This is a bug report for perl from perl-...@ton.iguana.be,
generated with the help of perlbug 1.34 running under perl v5.8.0.
-----------------------------------------------------------------
[Please enter your report here]
#! /usr/bin/perl -w
$a="abcdefg";
for (substr($a,0, 4,"")) {
print "$_\n";
$_="12";
print "$_\n";
}
prints the expected:
abcd
12
#! /usr/bin/perl -w
$a="abcdefg";
for (substr($a,0, 4)) {
print "$_\n";
$_="12";
print "$_\n";
}
however prints:
abcd
12ef
Sure, I can see what's going on here from an implementation point of
view, and the substr docs are pretty unspecific on this, so I can't
absolutely claim it as a bug. But it feels wrong to me to be able to
pull in stuff from outside the [0..3] range of the original string
into the substr window. Assigning something to a variable and have it
be different as a result is hardly normal lvalue behaviour.
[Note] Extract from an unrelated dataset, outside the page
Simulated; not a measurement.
{"series": "Permittivity and gap: perovskite ATiO₃ with 2 interstitial H and 1 A vacancy in 8 formula units, in the lowest arrangement found, stress-free", "what_changes": "A", "about": "These values are gathered from the members' own records, and the series may have further members that aren't given here. A pair of members is compared in the methods that have both. The methods disagree on it if two put it in opposite orders, each by more than any stated margin, and it's otherwise too close to tell if one is within that margin. Signs are counted likewise. A percentage is null where the mean size is within the margin. Agreement between methods doesn't show that they're right.", "quantities": [{"quantity": "1000 over the mean static permittivity", "methods_and_checks": [{"for": ["Ba"], "about": "DFT in VASP at 0 K, in small ordered cells, from structures that the learned potential PET-MAD proposed. Each functional has its own relaxations. A ferroelectric cell's permittivity is that of one frozen domain. So a dopant or strain that makes it more polar can lower it here, and yet raise it at room temperature, by bringing the Curie point nearer. No such permittivity has a check against measurements. Of the checks against measurements that bear on such cells, r²SCAN+rVV10 passed 1 and missed 3, with 1 pending, as the members' records say. It missed the check of changes with doping and alloying. A doped cell is one arrangement in one shape of cell, either of which can decide the sign of a change."}, {"for": ["Ca"], "about": "DFT in VASP at 0 K, in small ordered cells, from structures that the learned potential PET-MAD proposed. Each functional has its own relaxations. A ferroelectric cell's permittivity is that of one frozen domain. So a dopant or strain that makes it more polar can lower it here, and yet raise it at room temperature, by bringing the Curie point nearer. No such permittivity has a check against measurements. Of the checks against measurements that bear on such cells, r²SCAN+rVV10 passed 1 and missed 3, with 1 pending, as the members' records say. It missed the check of changes with doping and alloying. A doped cell is one arrangement in one shape of cell, either of which can decide the sign of a change. Undoped CaTiO₃'s permittivity in r²SCAN+rVV10 is about 290 to 590 along its axes, against a measured 170 at room temperature (quoted by Železný and others)."}, {"for": ["Sr"], "about": "DFT in VASP at 0 K, in small ordered cells, from structures that the learned potential PET-MAD proposed. Each functional has its own relaxations. A ferroelectric cell's permittivity is that of one frozen domain. So a dopant or strain that makes it more polar can lower it here, and yet raise it at room temperature, by bringing the Curie point nearer. No such permittivity has a check against measurements. Of the checks against measurements that bear on such cells, r²SCAN+rVV10 passed 1 and missed 3, with 1 pending, as the members' records say. It missed the check of changes with doping and alloying. A doped cell is one arrangement in one shape of cell, either of which can decide the sign of a change. Undoped SrTiO₃ is slightly ferroelectric here in r²SCAN+rVV10 and PBEsol, but not in the LDA, so a change that undoes this can raise its permittivity. The real crystal isn't polar even when cold, because of its ions' quantum motion, which is left out here."}], "members": [{"member": "Ba", "note": "By formal charges, its ions' shifts give a polarisation in µC/cm² of 18.1 in r²SCAN+rVV10, 18 in PBEsol and 15.1 in the LDA. Its own record lists a doubt.", "r²SCAN+rVV10": 18.4, "PBEsol": 17.8, "LDA": 17.7}, {"member": "Ca", "note": "By formal charges, its ions' shifts give a polarisation in µC/cm² of 16.9 in r²SCAN+rVV10, 17.1 in PBEsol and 14.3 in the LDA. Its own record lists a doubt.", "r²SCAN+rVV10": 11.6, "PBEsol": 10.1, "LDA": 11.4}, {"member": "Sr", "note": "By formal charges, its ions' shifts give a polarisation in µC/cm² of 20.2 in r²SCAN+rVV10, 20.9 in PBEsol and 17.9 in the LDA. Its own record lists a doubt.", "r²SCAN+rVV10": 9.2, "PBEsol": 8.2, "LDA": 10.1}], "agreement": {"margin": 0.4, "all methods": {"on_each_member's_sign": {"agree": 3, "disagree": 0}, "on_each_pair's_order": {"agree": 3, "disagree": 0}}, "PBEsol against r²SCAN+rVV10": {"on_each_member's_sign": {"agree": 3, "disagree": 0}, "on_each_pair's_order": {"agree": 3, "disagree": 0}, "mean_difference": -1.03, "mean_absolute_difference_as_percent_of_the_mean_size": 7.9, "mean_absolute_difference_in_changes_between_members_as_percent_of_their_mean_size": 9.8}, "LDA against r²SCAN+rVV10": {"on_each_member's_sign": {"agree": 3, "disagree": 0}, "on_each_pair's_order": {"agree": 3, "disagree": 0}, "mean_difference": 0.0, "mean_absolute_difference_as_percent_of_the_mean_size": 4.6, "mean_absolute_difference_in_changes_between_members_as_percent_of_their_mean_size": 17.4}}}, {"quantity": "the permittivity between fields of ±1 MV/cm along the most polarisable axis", "methods_and_checks": ["DFT in VASP at 0 K, in small ordered cells, from structures that the learned potential PET-MAD proposed. Each functional has its own relaxations. Of the checks against measurements that bear on such cells, r²SCAN+rVV10 passed none and missed 1, as the members' records say. A doped cell is one arrangement in one shape of cell, either of which can decide the sign of a change."], "members": [{"member": "Ba", "note": "The field switches it in the LDA. Its own record lists a doubt.", "r²SCAN+rVV10": 76.9, "PBEsol": 84.6, "LDA": 129.0}, {"member": "Ca", "note": "The field switches it in r²SCAN+rVV10 and PBEsol. Its own record lists a doubt.", "r²SCAN+rVV10": 152.0, "PBEsol": 174.0, "LDA": 134.0}, {"member": "Sr", "note": "Its own record lists a doubt.", "r²SCAN+rVV10": 103.0, "PBEsol": 110.0, "LDA": 90.9}], "agreement": {"margin": 4.0, "all methods": {"on_each_member's_sign": {"agree": 3, "disagree": 0}, "on_each_pair's_order": {"agree": 2, "disagree": 1}}, "PBEsol against r²SCAN+rVV10": {"on_each_member's_sign": {"agree": 3, "disagree": 0}, "on_each_pair's_order": {"agree": 3, "disagree": 0}, "mean_difference": 12.2, "mean_absolute_difference_as_percent_of_the_mean_size": 11.1, "mean_absolute_difference_in_changes_between_members_as_percent_of_their_mean_size": 20.0}, "LDA against r²SCAN+rVV10": {"on_each_member's_sign": {"agree": 3, "disagree": 0}, "on_each_pair's_order": {"agree": 2, "disagree": 1}, "mean_difference": 7.33, "mean_absolute_difference_as_percent_of_the_mean_size": 24.8, "mean_absolute_difference_in_changes_between_members_as_percent_of_their_mean_size": 93.3}}}, {"quantity": "the gap, in eV", "methods_and_checks": ["DFT in VASP at 0 K, in small ordered cells, from structures that the learned potential PET-MAD proposed. Each functional has its own relaxations, but for the hybrids and any G₀W₀, which are on the r²SCAN+rVV10 structures. Of the checks against measurements that bear on such cells, HSE06 passed 1 and missed none, as the members' records say. A doped cell is one arrangement in one shape of cell, either of which can decide the sign of a change."], "members": [{"member": "Ba", "note": "Its own record lists a doubt.", "r²SCAN+rVV10": 2.58, "PBEsol": 2.19, "LDA": 2.09, "HSE06": 3.72, "dielectric-dependent hybrid": 3.82}, {"member": "Ca", "note": "Its own record lists a doubt.", "r²SCAN+rVV10": 2.86, "PBEsol": 2.48, "LDA": 2.47, "HSE06": 4.04, "dielectric-dependent hybrid": 4.05}, {"member": "Sr", "note": "Its own record lists a doubt.", "r²SCAN+rVV10": 2.44, "PBEsol": 2.05, "LDA": 2.03, "HSE06": 3.58, "dielectric-dependent hybrid": 3.63}], "agreement": {"margin": 0.02, "all methods": {"on_each_member's_sign": {"agree": 3, "disagree": 0}, "on_each_pair's_order": {"agree": 3, "disagree": 0}}, "PBEsol against r²SCAN+rVV10": {"on_each_member's_sign": {"agree": 3, "disagree": 0}, "on_each_pair's_order": {"agree": 3, "disagree": 0}, "mean_difference": -0.387, "mean_absolute_difference_as_percent_of_the_mean_size": 14.7, "mean_absolute_difference_in_changes_between_members_as_percent_of_their_mean_size": 2.4}, "LDA against r²SCAN+rVV10": {"on_each_member's_sign": {"agree": 3, "disagree": 0}, "on_each_pair's_order": {"agree": 3, "disagree": 0}, "mean_difference": -0.43, "mean_absolute_difference_as_percent_of_the_mean_size": 16.4, "mean_absolute_difference_in_changes_between_members_as_percent_of_their_mean_size": 23.8}, "HSE06 against r²SCAN+rVV10": {"on_each_member's_sign": {"agree": 3, "disagree": 0}, "on_each_pair's_order": {"agree": 3, "disagree": 0}, "mean_difference": 1.15, "mean_absolute_difference_as_percent_of_the_mean_size": 43.9, "mean_absolute_difference_in_changes_between_members_as_percent_of_their_mean_size": 9.5}, "dielectric-dependent hybrid against r²SCAN+rVV10": {"on_each_member's_sign": {"agree": 3, "disagree": 0}, "on_each_pair's_order": {"agree": 3, "disagree": 0}, "mean_difference": 1.21, "mean_absolute_difference_as_percent_of_the_mean_size": 45.9, "mean_absolute_difference_in_changes_between_members_as_percent_of_their_mean_size": 11.9}}}]}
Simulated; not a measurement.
{"title": "Infrared bands before and after a step. Neutral ligand's displacement, on hydroxylated monoclinic HfO₂(-111), with 2.3 terminal OH and 2.3 bridging OH per nm²: a surface O displaces CO from Mo(CO)₆", "sort": "neutral ligand's displacement", "process": "Steps of this sort occur in a precursor's half-cycle of atomic layer deposition. These molecules and this surface are one of many combinations that were calculated for comparison, and need not be a working process.", "equation": "Mo(CO)₆ → Mo(CO)₅* + CO", "notation": "A star marks what is bound to the surface. CO is carbonyl.", "surface": "hydroxylated monoclinic HfO₂(-111), with 2.3 terminal OH and 2.3 bridging OH per nm²", "molecules": ["Mo(CO)₆, hexacarbonylmolybdenum", "CO, carbon monoxide"], "series": [{"series": "on several surfaces: a surface X displaces CO from Mo(CO)₆", "what_changes": "the surface", "here": "hydroxylated monoclinic HfO₂(-111), with 2.3 terminal OH and 2.3 bridging OH per nm²"}, {"series": "on hydroxylated monoclinic HfO₂(-111), with 2.3 terminal OH and 2.3 bridging OH per nm²: a surface O displaces CO from M(CO)₆", "what_changes": "the central atom M", "here": "Mo"}], "method": {"structures": "The slab was cut from the bulk crystal, with 3 trilayers, of which the lowest is held. Water was split on it, at places that were sought with the learned potential PET-MAD and ranked in r²SCAN+rVV10. Its back has the same ending, which is held too. The cell has r²SCAN+rVV10's own lattice constants. A terminal OH can lean over to bridge two Hf at almost no change of energy, so an adsorbate can move it. On the like face of ZrO₂ every OH is bridging. A learned potential (or in a few steps a rule) proposed the step's product, and r²SCAN+rVV10 in our DFT code relaxed it and the surface before the step. Lower forms may exist. The periodic cell is 11.87 by 12.09 Å at 114°, with about 10 Å of vacuum along z. For this record each method relaxed all but the 45 held atoms again, in that same cell, by our quasi-Newton optimiser on VASP's forces, to 0.015 eV/Å unless a doubt says otherwise.", "dft": "Plane-wave PAW DFT in VASP 6.6.1, with a cutoff of 520 eV, the Γ point alone, Gaussian smearing of 0.01 eV, a dipole correction, and no spin unless a note says so. A value is r²SCAN+rVV10's unless it names another method.", "vibrations": "Each method's force constants are from central differences of its forces, at ±0.03 Å, or ±0.015 Å for an H on C, N, O, F or another H. Only the atoms whose positions are listed move: the added and the reacting groups, some other groups whose bond to H the step stretches, shortens or turns, and some of the atoms that hold them. The others are held in place, and atoms that a translation of the slab relates share their constants.", "bands": "A band gathers nearby modes with one assignment, and gives their summed intensity and their mean wavenumber, weighted by the intensities of r²SCAN+rVV10's modes. Another method's modes, and those with every moving H replaced by D, are matched by overlap, and left out where that is poor. Modes under 300 cm⁻¹ aren't given, nor the slab's own, nor most that are dark because like groups move out of phase. A band's coupling is the kinetic energy that the held neighbours would have as free masses, as a share of its own. It's stated from 4%, where the band is less sure, and the band is left out from 8%, or from 30% for a ligand's own motion. Some that are given still lie among the slab's own phonons, and would mix with them.", "assignments": "Our code makes the assignments, by each bond's share of the potential energy and the bends' kinetic energies. “On” lists a group's bonded neighbours, and a dash says nothing of a bond's order. A skeletal bend changes the directions of the named atom's bonds to heavy atoms. A group is called hydrogen-bonded if its H points towards a non-metal acceptor within 2.2 Å, and weakly so within 2.5 Å (2.8 Å for one heavier than F). A force constant is the Cartesian one between the bond's two atoms, along the bond, and not a valence one.", "intensities": "An intensity is the usual double-harmonic one, per mole of cells, for only the named directions of the field. The normal one is from the slope of the whole cell's dipole, so it includes the slab's screening, and is that for a field in the vacuum. The in-plane one sums both directions, from PBEsol's Born charges by perturbation theory, with no dipole correction. These are rough on so few k-points, and what their sum misses zero by is taken off the slab's own heavy atoms.", "anharmonicity": "“With anharmonicity” is an estimate for stretches of H, which takes each bond as a Morse oscillator whose exponent is from DFT's forces at ±0.06 Å, with one exponent for all of a carbon's H. It's rough for hydrogen-bonded groups."}, "known_errors": ["Against 27 measured bands of groups on oxides and nitrides, mostly as powders or films, r²SCAN+rVV10's wavenumbers (with anharmonicity for stretches of H, and otherwise harmonic) are a median 1.5% off, or 27 cm⁻¹, with 11 too high. 25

(what happens to $a is as expected in all cases). I think it should
not only narrow or expand the original string as needed, but also
the range of the substr alias itself.
If the decision is to leave this as is, it would at least like an
update to the substr manpage. Now it just explains the result of a
substr as a plain old lvalue in a way strongly suggesting that what
you do preserves the boundaries.
This lead to a interesting bugs when i was parsing input from a record
based protocol on a string like "AAApadBBBpad" using code roughly doing:
parse("AAApadBBBpad");
sub parse {
....
while ($arg ne "") {
parts(substr(substr($arg, 0, 6, ""), 0, 3));
}
}
sub parts {
....
while ($_[0] ne "") {
process(substr($_[0], 0, 1, ""));
}
}
because I just kept pulling in the padding.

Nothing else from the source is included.